The exponential map for the unit circle is $it \to \exp (it) = \cos t + i \sin t$
This group can be augmented with a norm on the complex plane such that $r$ is the length of the complex number on the plane: $r\exp(it)$. Specifically, where $(a,b)$ is a position on the complex plane, the length is given by $r=\sqrt{a^2+b^2}$
This seems like it should be true for any Lie algebra; one can always multiply the element by a scalar and attribute a certain length to it.
For instance , the special linear group has a map $Xt \to \exp (Xt)$. If I assign a length to the special linear group, I also get a length $\exp(a+Xt)=r\exp(Xt)$, which should now be the general linear group.
But, whereas in the case of the complex number the norm was $r=\sqrt{a^2+b^2}$, I am at a total loss as to what the expression of the length would be for other algebras.
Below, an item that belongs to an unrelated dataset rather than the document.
4.204, 14.161], [-0.46, 5.914, 14.198], [3.907, 5.44, 14.485], [0.752, 3.731, 14.544], [-1.751, 8.096, 14.826], [2.928, 3.514, 15.112], [-0.232, 1.809, 15.2], [-2.595, 5.954, 15.174], [-4.834, 6.305, 15.288], [0.563, 7.723, 15.235], [-1.495, 3.969, 15.618], [1.686, 5.774, 15.615], [-4.293, 8.777, 15.675], [-7.431, 7.018, 15.711], [4.79, 3.892, 16.425], [1.664, 2.156, 16.47], [-0.8, 6.411, 16.536], [-3.819, 4.454, 16.584], [-2.715, 2.501, 16.794], [0.335, 4.451, 16.843], [-2.408, 9.12, 16.856], [-5.57, 7.464, 17.027], [-3.23, 6.923, 17.325], [2.526, 4.215, 17.55], [-0.046, 8.763, 17.358], [-0.569, 2.429, 17.551], [-4.485, 9.211, 18.267], [1.228, 6.455, 18.194], [-7.658, 7.382, 18.24], [-1.851, 4.677, 18.199], [-1.024, 6.794, 18.694], [4.683, 4.115, 18.702], [-4.15, 4.974, 18.695], [1.585, 2.268, 18.743], [-2.145, 8.718, 19.081], [-2.696, 2.463, 19.099], [-5.281, 6.932, 19.155], [0.455, 4.231, 19.127], [-2.879, 6.383, 19.934], [2.854, 3.692, 20.002], [0.249, 8.195, 19.945], [-0.278, 1.867, 19.997], [-3.986, 8.325, 20.378], [1.724, 5.642, 20.353], [-7.142, 6.519, 20.367], [-1.402, 3.83, 20.356], [-0.539, 5.943, 20.879], [5.198, 3.217, 20.882], [-3.668, 4.139, 20.887], [2.077, 1.418, 20.903], [-1.838, 8.201, 21.654], [3.894, 5.491, 21.668], [-4.963, 6.386, 21.686], [0.77, 3.678, 21.667], [-2.698, 6.08, 22.164], [3.033, 3.378, 22.199], [0.427, 7.884, 22.171], [-0.101, 1.574, 22.198], [-4.187, 8.649, 22.587], [1.551, 5.937, 22.578], [-7.31, 6.85, 22.578], [-1.575, 4.131, 22.579], [-0.859, 6.497, 23.423], [4.886, 3.779, 23.434], [-3.977, 4.683, 23.422], [1.752, 1.98, 23.437], [-2.327, 9.05, 23.815], [-2.859, 2.742, 23.837], [-5.465, 7.254, 23.854], [0.272, 4.544, 23.826], [-3.2, 6.94, 24.337], [2.544, 4.236, 24.347], [-0.064, 8.752, 24.334], [-0.596, 2.424, 24.35], [-4.51, 9.196, 25.117], [1.213, 6.492, 25.108], [-7.618, 7.398, 25.119], [-1.884, 4.706, 25.103], [-1.07, 6.858, 25.642], [4.723, 4.066, 25.661], [-4.16, 4.998, 25.64], [1.593, 2.259, 25.658], [-2.191, 8.808, 26.019], [-2.671, 2.405, 26.044], [-5.295, 6.958, 26.077], [0.483, 4.194, 26.025], [-2.894, 6.353, 26.918], [2.874, 3.664, 26.901], [0.27, 8.201, 26.89], [-0.255, 1.856, 26.906], [-4.007, 8.343, 27.385], [1.727, 5.605, 27.257], [-7.131, 6.529, 27.409], [-1.377, 3.819, 27.211], [-0.532, 5.968, 27.741], [5.204, 3.246, 27.83], [-3.652, 4.089, 27.79], [2.069, 1.431, 27.801]]}}], "notes_on_the_results": {"notes": ["in cells 1, 2 and 3 the two interfaces together are rich in the semiconductor's anions, as the search could choose among a face's endings and add atoms; a real contact with fewer to draw on could have another barrier", "the search could add or remove atoms at the chemical potentials given, as if from a reservoir, and the interface energy includes what that gained; had the two crystals been their only source, with pure elements left over, the same cells would give 2.00 J/m², or less if those elements reacted in turn", "the calculated gap is 0.2 to 0.4 eV narrower than the measured one"]}, "run_times": ["structure search with the learned potential PET-MAD, 4 runs (139 to 251 atoms): 1,135 to 1,991 s each on 16 vCPUs (AMD EPYC).", "r²SCAN relaxation in our DFT code (251 atoms): 251 s on 60 vCPUs (Intel Xeon).", "r²SCAN single point in our DFT code (251 atoms): 1,163 s on 60 vCPUs (Intel Xeon).", "r²SCAN relaxation in our DFT code, 2 runs (139 to 197 atoms): 285 to 446 s each on 16 vCPUs (AMD EPYC).", "r²SCAN single point in our DFT code (139 atoms): 295 s on 16 vCPUs (Intel Xeon).", "r²SCAN single point in our DFT code (197 atoms): 245 s on 60 vCPUs (AMD EPYC)."]}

Is the choice arbitrary, or should I take the length of, say the su(2) Lie algebra, to be $r=\sqrt{x^2+y^2+z^2}$ under the mapping
$$ \ln r+x\sigma_1+y\sigma_2+z\sigma_3\to r\exp(x\sigma_1+y\sigma_2+z\sigma_3) $$
Now, I have randomly guessed $r$ to be $r=\sqrt{x^2+y^2+z^2}$, but how do I know its the right formulation. Are there rules to follow?
Is the a special type of plane for each Lie algebra, analogous to the complex plane for the complex numbers, where I can place its element, such that a certain norm is better than the others?